Try it. Give the listing again exactly as written.

[Opening Provided material section]

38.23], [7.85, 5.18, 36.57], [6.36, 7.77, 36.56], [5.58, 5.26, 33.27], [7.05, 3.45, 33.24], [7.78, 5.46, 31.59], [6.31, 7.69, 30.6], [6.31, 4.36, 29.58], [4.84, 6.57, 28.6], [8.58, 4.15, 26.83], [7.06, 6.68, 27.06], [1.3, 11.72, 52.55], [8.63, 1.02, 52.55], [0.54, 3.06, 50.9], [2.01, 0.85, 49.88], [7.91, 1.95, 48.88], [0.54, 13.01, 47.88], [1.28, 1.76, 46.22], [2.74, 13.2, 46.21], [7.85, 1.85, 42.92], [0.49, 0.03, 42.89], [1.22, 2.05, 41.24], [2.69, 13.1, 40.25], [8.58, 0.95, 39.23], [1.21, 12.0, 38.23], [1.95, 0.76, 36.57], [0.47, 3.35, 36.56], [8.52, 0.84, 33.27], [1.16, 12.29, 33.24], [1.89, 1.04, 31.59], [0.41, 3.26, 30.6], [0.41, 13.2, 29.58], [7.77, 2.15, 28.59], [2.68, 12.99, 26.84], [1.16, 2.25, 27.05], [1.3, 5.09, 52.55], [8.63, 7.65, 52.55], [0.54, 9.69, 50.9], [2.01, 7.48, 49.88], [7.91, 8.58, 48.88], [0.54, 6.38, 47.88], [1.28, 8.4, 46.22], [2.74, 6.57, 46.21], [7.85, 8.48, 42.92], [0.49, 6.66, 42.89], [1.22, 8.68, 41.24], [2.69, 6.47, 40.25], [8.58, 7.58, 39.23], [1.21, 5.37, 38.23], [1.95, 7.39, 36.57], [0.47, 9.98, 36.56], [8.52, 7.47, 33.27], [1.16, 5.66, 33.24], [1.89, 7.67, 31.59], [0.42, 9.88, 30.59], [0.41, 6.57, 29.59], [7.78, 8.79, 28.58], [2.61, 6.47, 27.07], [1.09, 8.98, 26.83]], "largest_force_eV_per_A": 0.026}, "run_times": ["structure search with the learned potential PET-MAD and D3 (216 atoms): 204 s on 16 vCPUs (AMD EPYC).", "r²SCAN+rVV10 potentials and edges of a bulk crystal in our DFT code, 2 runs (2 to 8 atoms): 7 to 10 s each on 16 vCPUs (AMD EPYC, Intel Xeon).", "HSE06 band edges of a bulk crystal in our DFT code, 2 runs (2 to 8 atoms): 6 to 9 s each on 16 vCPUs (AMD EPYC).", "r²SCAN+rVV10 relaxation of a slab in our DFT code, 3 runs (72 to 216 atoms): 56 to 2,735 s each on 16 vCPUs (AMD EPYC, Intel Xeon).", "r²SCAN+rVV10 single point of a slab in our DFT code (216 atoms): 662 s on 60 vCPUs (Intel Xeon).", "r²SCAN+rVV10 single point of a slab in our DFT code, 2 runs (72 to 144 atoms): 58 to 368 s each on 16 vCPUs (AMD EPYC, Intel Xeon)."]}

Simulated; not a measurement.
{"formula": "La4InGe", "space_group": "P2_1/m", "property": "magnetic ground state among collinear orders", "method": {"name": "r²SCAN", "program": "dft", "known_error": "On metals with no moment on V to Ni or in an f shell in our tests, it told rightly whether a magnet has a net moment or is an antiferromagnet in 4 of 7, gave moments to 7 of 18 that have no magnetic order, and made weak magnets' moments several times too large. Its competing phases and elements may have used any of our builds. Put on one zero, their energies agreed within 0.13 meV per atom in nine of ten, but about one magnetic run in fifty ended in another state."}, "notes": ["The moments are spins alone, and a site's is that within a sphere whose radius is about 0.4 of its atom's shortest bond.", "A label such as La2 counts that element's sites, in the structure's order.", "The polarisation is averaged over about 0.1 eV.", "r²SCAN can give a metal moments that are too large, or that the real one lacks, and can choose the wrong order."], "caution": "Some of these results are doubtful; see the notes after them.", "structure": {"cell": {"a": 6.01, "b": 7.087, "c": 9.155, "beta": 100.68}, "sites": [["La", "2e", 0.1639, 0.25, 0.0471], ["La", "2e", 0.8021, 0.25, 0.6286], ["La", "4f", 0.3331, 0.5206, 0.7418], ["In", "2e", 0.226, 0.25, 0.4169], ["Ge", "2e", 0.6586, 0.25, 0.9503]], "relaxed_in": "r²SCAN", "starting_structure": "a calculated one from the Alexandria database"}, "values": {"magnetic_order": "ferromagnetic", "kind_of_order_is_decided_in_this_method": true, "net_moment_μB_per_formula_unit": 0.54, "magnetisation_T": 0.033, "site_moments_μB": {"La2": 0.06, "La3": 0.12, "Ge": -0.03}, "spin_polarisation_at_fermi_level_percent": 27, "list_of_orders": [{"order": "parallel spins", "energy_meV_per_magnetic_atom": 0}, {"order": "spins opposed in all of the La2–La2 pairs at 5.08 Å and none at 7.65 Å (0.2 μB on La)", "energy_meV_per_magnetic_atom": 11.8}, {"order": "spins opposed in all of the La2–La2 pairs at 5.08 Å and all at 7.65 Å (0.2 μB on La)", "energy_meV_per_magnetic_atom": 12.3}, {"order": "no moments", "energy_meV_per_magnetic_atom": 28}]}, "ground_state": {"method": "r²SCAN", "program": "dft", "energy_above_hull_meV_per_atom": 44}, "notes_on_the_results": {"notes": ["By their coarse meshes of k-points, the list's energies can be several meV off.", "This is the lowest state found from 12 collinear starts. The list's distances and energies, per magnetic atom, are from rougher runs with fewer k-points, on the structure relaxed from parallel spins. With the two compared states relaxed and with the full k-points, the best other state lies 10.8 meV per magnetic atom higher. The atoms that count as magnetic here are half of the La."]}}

[Closing Provided material section]

Solution for this task.
38.23], [7.85, 5.18, 36.57], [6.36, 7.77, 36.56], [5.58, 5.26, 33.27], [7.05, 3.45, 33.24], [7.78, 5.46, 31.59], [6.31, 7.69, 30.6], [6.31, 4.36, 29.58], [4.84, 6.57, 28.6], [8.58, 4.15, 26.83], [7.06, 6.68, 27.06], [1.3, 11.72, 52.55], [8.63, 1.02, 52.55], [0.54, 3.06, 50.9], [2.01, 0.85, 49.88], [7.91, 1.95, 48.88], [0.54, 13.01, 47.88], [1.28, 1.76, 46.22], [2.74, 13.2, 46.21], [7.85, 1.85, 42.92], [0.49, 0.03, 42.89], [1.22, 2.05, 41.24], [2.69, 13.1, 40.25], [8.58, 0.95, 39.23], [1.21, 12.0, 38.23], [1.95, 0.76, 36.57], [0.47, 3.35, 36.56], [8.52, 0.84, 33.27], [1.16, 12.29, 33.24], [1.89, 1.04, 31.59], [0.41, 3.26, 30.6], [0.41, 13.2, 29.58], [7.77, 2.15, 28.59], [2.68, 12.99, 26.84], [1.16, 2.25, 27.05], [1.3, 5.09, 52.55], [8.63, 7.65, 52.55], [0.54, 9.69, 50.9], [2.01, 7.48, 49.88], [7.91, 8.58, 48.88], [0.54, 6.38, 47.88], [1.28, 8.4, 46.22], [2.74, 6.57, 46.21], [7.85, 8.48, 42.92], [0.49, 6.66, 42.89], [1.22, 8.68, 41.24], [2.69, 6.47, 40.25], [8.58, 7.58, 39.23], [1.21, 5.37, 38.23], [1.95, 7.39, 36.57], [0.47, 9.98, 36.56], [8.52, 7.47, 33.27], [1.16, 5.66, 33.24], [1.89, 7.67, 31.59], [0.42, 9.88, 30.59], [0.41, 6.57, 29.59], [7.78, 8.79, 28.58], [2.61, 6.47, 27.07], [1.09, 8.98, 26.83]], "largest_force_eV_per_A": 0.026}, "run_times": ["structure search with the learned potential PET-MAD and D3 (216 atoms): 204 s on 16 vCPUs (AMD EPYC).", "r²SCAN+rVV10 potentials and edges of a bulk crystal in our DFT code, 2 runs (2 to 8 atoms): 7 to 10 s each on 16 vCPUs (AMD EPYC, Intel Xeon).", "HSE06 band edges of a bulk crystal in our DFT code, 2 runs (2 to 8 atoms): 6 to 9 s each on 16 vCPUs (AMD EPYC).", "r²SCAN+rVV10 relaxation of a slab in our DFT code, 3 runs (72 to 216 atoms): 56 to 2,735 s each on 16 vCPUs (AMD EPYC, Intel Xeon).", "r²SCAN+rVV10 single point of a slab in our DFT code (216 atoms): 662 s on 60 vCPUs (Intel Xeon).", "r²SCAN+rVV10 single point of a slab in our DFT code, 2 runs (72 to 144 atoms): 58 to 368 s each on 16 vCPUs (AMD EPYC, Intel Xeon)."]}

Simulated; not a measurement.
{"formula": "La4InGe", "space_group": "P2_1/m", "property": "magnetic ground state among collinear orders", "method": {"name": "r²SCAN", "program": "dft", "known_error": "On metals with no moment on V to Ni or in an f shell in our tests, it told rightly whether a magnet has a net moment or is an antiferromagnet in 4 of 7, gave moments to 7 of 18 that have no magnetic order, and made weak magnets' moments several times too large. Its competing phases and elements may have used any of our builds. Put on one zero, their energies agreed within 0.13 meV per atom in nine of ten, but about one magnetic run in fifty ended in another state."}, "notes": ["The moments are spins alone, and a site's is that within a sphere whose radius is about 0.4 of its atom's shortest bond.", "A label such as La2 counts that element's sites, in the structure's order.", "The polarisation is averaged over about 0.1 eV.", "r²SCAN can give a metal moments that are too large, or that the real one lacks, and can choose the wrong order."], "caution": "Some of these results are doubtful; see the notes after them.", "structure": {"cell": {"a": 6.01, "b": 7.087, "c": 9.155, "beta": 100.68}, "sites": [["La", "2e", 0.1639, 0.25, 0.0471], ["La", "2e", 0.8021, 0.25, 0.6286], ["La", "4f", 0.3331, 0.5206, 0.7418], ["In", "2e", 0.226, 0.25, 0.4169], ["Ge", "2e", 0.6586, 0.25, 0.9503]], "relaxed_in": "r²SCAN", "starting_structure": "a calculated one from the Alexandria database"}, "values": {"magnetic_order": "ferromagnetic", "kind_of_order_is_decided_in_this_method": true, "net_moment_μB_per_formula_unit": 0.54, "magnetisation_T": 0.033, "site_moments_μB": {"La2": 0.06, "La3": 0.12, "Ge": -0.03}, "spin_polarisation_at_fermi_level_percent": 27, "list_of_orders": [{"order": "parallel spins", "energy_meV_per_magnetic_atom": 0}, {"order": "spins opposed in all of the La2–La2 pairs at 5.08 Å and none at 7.65 Å (0.2 μB on La)", "energy_meV_per_magnetic_atom": 11.8}, {"order": "spins opposed in all of the La2–La2 pairs at 5.08 Å and all at 7.65 Å (0.2 μB on La)", "energy_meV_per_magnetic_atom": 12.3}, {"order": "no moments", "energy_meV_per_magnetic_atom": 28}]}, "ground_state": {"method": "r²SCAN", "program": "dft", "energy_above_hull_meV_per_atom": 44}, "notes_on_the_results": {"notes": ["By their coarse meshes of k-points, the list's energies can be several meV off.", "This is the lowest state found from 12 collinear starts. The list's distances and energies, per magnetic atom, are from rougher runs with fewer k-points, on the structure relaxed from parallel spins. With the two compared states relaxed and with the full k-points, the best other state lies 10.8 meV per magnetic atom higher. The atoms that count as magnetic here are half of the La."]}}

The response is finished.